With this false freedom, towards destruction,
You ride, and so too do we ride.
There was some hope, there is life to be found
But you died, and so we too died.
While still alive, inside the jaws of death
You were hurled inside, as we were hurled inside.
Fully awake, they robbed us till they had their fill
You kept sleeping, leaving care aside, we too left care aside.
The redness of the eyes tells the tale.
That you have cried, and so we, too, have cried.

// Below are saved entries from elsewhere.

In0.1875Ga0.8125Sb/In0.0625Al0.9375As on GaSb(001) by ML-HSE06 + SOC (remark: this method failed a lab check) -> conduction band offset of In₀.₀₆₂₅Al₀.₉₃₇₅As with respect to In₀.₁₈₇₅Ga₀.₈₁₂₅Sb -0.03 eV
In₀.₅₆₂₅Al₀.₄₃₇₅As₀.₉₃₇₅P₀.₀₆₂₅/Si₁₋ₓGeₓ (x = 0.65625) heterojunction on a (110) AlAs substrate by ML-HSE06 + SOC (remark: this method failed a lab check) -> conduction band offset of Si₀.₃₄₃₇₅Ge₀.₆₅₆₂₅ with respect to In₀.₅₆₂₅Al₀.₄₃₇₅As₀.₉₃₇₅P₀.₀₆₂₅ -0.05 eV
In0.3125Ga0.6875As0.875P0.125/Al0.3125Ga0.6875As0.5625Sb0.4375 on InP(110) by ML-HSE06 + SOC (remark: this method failed a lab check) -> conduction band offset of Al₀.₃₁₂₅Ga₀.₆₈₇₅As₀.₅₆₂₅Sb₀.₄₃₇₅ with respect to In₀.₃₁₂₅Ga₀.₆₈₇₅As₀.₈₇₅P₀.₁₂₅ 0.68 eV
AlAs0.75P0.25/In0.125Al0.875P on GaP0.875Sb0.125(001) by ML-HSE06 + SOC (remark: this method failed a lab check) -> conduction band offset of In₀.₁₂₅Al₀.₈₇₅P with respect to AlAs₀.₇₅P₀.₂₅ -0.07 eV
Si₀.₇₈₁₂₅Ge₀.₁₂₅Sn₀.₀₉₃₇₅/Ge heterojunction on a (001) Si₀.₂₅Ge₀.₇₅ substrate by ML-HSE06 + SOC (remark: this method failed a lab check) -> conduction band offset of Ge with respect to Si₀.₇₈₁₂₅Ge₀.₁₂₅Sn₀.₀₉₃₇₅ 0.41 eV
ZnSe/In₀.₁₈₇₅Al₀.₂₅Ga₀.₅₆₂₅As₀.₄₃₇₅P₀.₅₆₂₅ heterojunction on a (001) GaAs substrate by ML-HSE06 + SOC (remark: this method failed a lab check) -> conduction band offset of In₀.₁₈₇₅Al₀.₂₅Ga₀.₅₆₂₅As₀.₄₃₇₅P₀.₅₆₂₅ with respect to ZnSe 0.24 eV
Si₁₋ₓGeₓ (x = 0.875)/In₀.₁₈₇₅Al₀.₈₁₂₅As₀.₇₅Sb₀.₂₅ heterojunction on a (001) GaAs substrate by ML-HSE06 + SOC (remark: this method failed a lab check) -> conduction band offset of In₀.₁₈₇₅Al₀.₈₁₂₅As₀.₇₅Sb₀.₂₅ with respect to Si₀.₁₂₅Ge₀.₈₇₅ -0.01 eV
InAs₁₋ₓSbₓ (x = 0.125)/InAs₁₋ₓPₓ (x = 0.375) heterojunction on a (110) InAs substrate by ML-HSE06 + SOC (remark: this method failed a lab check) -> conduction band offset of InAs₀.₆₂₅P₀.₃₇₅ with respect to InAs₀.₈₇₅Sb₀.₁₂₅ 0.07 eV
InAs/In₀.₆₂₅Al₀.₃₇₅P₀.₆₈₇₅Sb₀.₃₁₂₅ heterojunction on a (001) InAs substrate by ML-HSE06 + SOC (remark: this method failed a lab check) -> conduction band offset of In₀.₆₂₅Al₀.₃₇₅P₀.₆₈₇₅Sb₀.₃₁₂₅ with respect to InAs 0.86 eV
InAs₁₋ₓPₓ (x = 0.8125)/Hg₀.₆₂₅Cd₀.₁₈₇₅Mg₀.₁₈₇₅S₀.₈₇₅Se₀.₁₂₅ heterojunction on a (001) InAs substrate by ML-HSE06 + SOC (remark: this method failed a lab check) -> conduction band offset of Hg₀.₆₂₅Cd₀.₁₈₇₅Mg₀.₁₈₇₅S₀.₈₇₅Se₀.₁₂₅ with respect to InAs₀.₁₈₇₅P₀.₈₁₂₅ -0.43 eV
AlP/In₀.₇₅Al₀.₀₆₂₅Ga₀.₁₈₇₅P heterojunction on a (001) GaAs₀.₁₈₇₅Sb₀.₈₁₂₅ substrate by ML-HSE06 + SOC (remark: this method failed a lab check) -> conduction band offset of In₀.₇₅Al₀.₀₆₂₅Ga₀.₁₈₇₅P with respect to AlP 0.11 eV
Zn₀.₈₁₂₅Cd₀.₁₂₅Mg₀.₀₆₂₅S₀.₃₁₂₅Te₀.₆₈₇₅/Zn₀.₇₅Cd₀.₂₅S₀.₁₈₇₅Se₀.₁₂₅Te₀.₆₈₇₅ heterojunction on a (110) Hg₀.₂₅Mg₀.₇₅Se substrate by ML-HSE06 + SOC (remark: this method failed a lab check) -> conduction band offset of Zn₀.₇₅Cd₀.₂₅S₀.₁₈₇₅Se₀.₁₂₅Te₀.₆₈₇₅ with respect to Zn₀.₈₁₂₅Cd₀.₁₂₅Mg₀.₀₆₂₅S₀.₃₁₂₅Te₀.₆₈₇₅ 0.02 eV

| Formula | Symmetry | Case | Theory | Remark | Result |
|---|---|---|---|---|---|
| Fm-3m K2Se(110) on R-3m PtCoO2(01-12) | - | - | ML-r2SCAN+rVV10 | this method failed a lab check | W_sep 0.9 J/m^2 |
| InO4Y(110) surface | Cmcm, orthorhombic | from the bulk band edges | ML-r2SCAN+U | - | ionisation energy 6.1 eV |
| Ag2CdGeOS3 | C2, monoclinic | O-site Cl (Cl_{O}) | ML-DD-RSH-CAM | further charges may be stable | (-/0) defect level above the top of the valence band 1.9 eV |
| YVO4(100) [I41/amd]/Si2N2O(100) [Cmc21] interface | - | - | ML-r2SCAN+rVV10 with HSE06 band edges | - | valence band offset ΔEv (positive if lower in Si2N2O) -1.1 eV |
| LuO9V3 | P21/m, monoclinic | Lu diffusion via vacancies, ion charge: 3, path: the easiest | ML-r2SCAN on a learned potential's paths | - | diffusion barrier 2.5 eV |
| Si:H glass (29 at.% H, mass density 1.919 g cm⁻³) | - | - | ML-r2SCAN+rVV10 | a learned potential made the glass | Young's modulus 66 GPa |
| Ga2Mg2Se5 | P-3m1, trigonal | - | ML-r2SCAN and r2SCAN+rVV10 | - | static εr 11 |
| film of TiN(001) on Sr-terminated orthorhombic perovskite-structured SrHfO3(101) | - | - | ML-r2SCAN+rVV10 with HSE06 band edges | - | barrier height ΦBn 1.2 eV |
| K2Te(111) [Fm-3m]/Rb2S(110) [Fm-3m] interface | - | - | ML-r2SCAN+rVV10 with HSE06 band edges | - | valence band offset ΔEv (positive if lower in Rb2S) 0.1 eV |
| Si-Al-O-N glass (cation ratio Si:Al = 95:5, N/(N+O) = 0.36) | - | - | an ML model of a learned potential | - | ρ 2.6 g/cc |
| Ir(100) [Fm-3m]/BaMg2As2(0001) [P-3m1] Schottky contact | - | - | ML-r2SCAN+rVV10 with HSE06 band edges | this method failed a lab check | barrier height ΦBn 0.3 eV |
| C3KN3O4 | C2/m, monoclinic | O-site Cl (Cl_{O}) | ML-HSE06 | further charges may be stable | (0/+) defect level above the top of the valence band 0.4 eV |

Values estimated by a neural network for materials that may not exist (not calculations):

compound  method  electron injection barrier [eV]
Co(0001)/LaOBr(001) interface  ML-r2SCAN+rVV10 with HSE06 band edges  1.42
Tl(0001) on SiC(110) (zinc blende structure)  ML-r2SCAN+rVV10 with HSE06 band edges  0.57
In(101)/MgWO4(010) interface  ML-r2SCAN+rVV10 with HSE06 band edges  0.68
Ti(0001)/LaGaO3(100) interface  ML-r2SCAN+rVV10 with HSE06 band edges  1.28
CuAu(101) on CaO(001) (rock salt structure)  ML-r2SCAN+rVV10 with HSE06 band edges  3.16
Mo(110) on SiC(110) (zinc blende structure)  ML-r2SCAN+rVV10 with HSE06 band edges  0.55
Au(111)/SrF2(111) interface  ML-r2SCAN+rVV10 with HSE06 band edges  4.55
Pb(001)/BeO(10−10) interface  ML-r2SCAN+rVV10 with HSE06 band edges  5.03
Pb(001)/CaWO4(112) interface  ML-r2SCAN+rVV10 with HSE06 band edges  1.10
K(110)/YOF(0001) interface  ML-r2SCAN+rVV10 with HSE06 band edges  0.96
Pd(001)/Al-terminated LiAlO2(101) interface  ML-r2SCAN+rVV10 with HSE06 band edges  3.73
CuAu(101)/SnO2(110) interface  ML-r2SCAN+rVV10 with HSE06 band edges  -0.11
Pt(111)/YTaO4(010) interface  ML-r2SCAN+rVV10 with HSE06 band edges  1.93
Cr(110) on ZnWO4(010) (wolframite structure)  ML-r2SCAN+rVV10 with HSE06 band edges  0.41
Ni(111)/corundum-structured In2O3(0001) interface  ML-r2SCAN+rVV10 with HSE06 band edges  -0.13
CuAu(101)/SrMoO4(001) interface  ML-r2SCAN+rVV10 with HSE06 band edges  1.20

# Values estimated by a neural network for real and hypothetical materials (not calculations)

We ran ML-r2SCAN on Au2Ni3Zn18N (space group No. 14) and found that its shear elastic modulus is 43.5 GPa.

Compound & Space group & System & Theory & Remark & Result \\
\hline
Pd host with Sr solute at T = 800 K & - & - & ML-r²SCAN & - & grain boundary segregation free energy -1.01 eV \\
CsNbB$_{2}$O$_{6}$(110) surface & Pmn2$_{1}$ & - & ML-r²SCAN & - & specific surface energy 0.56 J/m² \\
TiNb6Mo5 & Cmmm & - & ML-r²SCAN & - & formation enthalpy -0.08 eV atom⁻¹ \\
TiAl2B & Cmcm & (101) surface & ML-GGA-PBEsol & - & work function Φ 4.31 eV \\
cubic Li$_{2}$O (111) contacted by hexagonal Mo$_{2}$GaC (0001) & - & - & ML-r2SCAN+rVV10 with HSE06 band edges & this method failed a lab check & n-type barrier height 3.67 eV \\
NiGa$_{2}$ & P4$_{1}$2$_{1}$2 & V$_\text{Ni}^{0}$ center, Ni-rich & ML-r²SCAN & - & E$_{form}$ 1.24 eV \\
La$_{3}$Nb/a-HfO$_{2}$ & - & - & ML-r²SCAN & a learned potential made the glass & work per unit area to separate the interface without relaxation 3.09 J/m² \\
crystalline TaZrC$_{2}$/a-Al$_{2}$O$_{3}$, with 4.5 O/nm² at the interface & - & - & ML-r²SCAN & a learned potential made the glass & work per unit area to separate the interface without relaxation 2.50 J/m² \\
SiSn2GeSe3S3 & P2/c & Si migration by the vacancy mechanism, charge: 2, path: the easiest & ML-HSE06 on a learned potential's paths & - & activation barrier for hopping 1.11 eV \\
CsCuCeS$_{3}$(010) surface & Cmcm & - & ML-r²SCAN & - & ionisation energy 2.67 eV \\
Ba2Cu6P5 & I4/mmm & - & ML-r²SCAN & - & electrical resistivity at 300 K 43.8 μΩ-cm \\
HfN on Si(001), with segregated Te & - & - & ML-r²SCAN & - & γ$_{int}$ 1.28 J/m² \\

N₃.₉₆Sb₀.₀₄H₄ (room temperature) — ML-estimated refraction index: 1.62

The painful loss and the lack of closure continue to haunt many individuals like Latif. For poets like Daman, who lived unassumingly by Badshahi Masjid in Lahore, there was ample material in post-colonial Pakistan to lament about. The remnants of this bygone era are everywhere, from the often-crumbling buildings to the often-melancholic memories, and serve to remind us of a different age and time: the food, the language, the dress, the vibrant and hearty Punjabi and the plains of the Punjab that connected people are now divided by a hostile boundary. There is a constant reminder of these divided histories while travelling between the two Punjabs; one only needs to casually observe the place names of shops which are frequently located in the ‘other’ Punjab.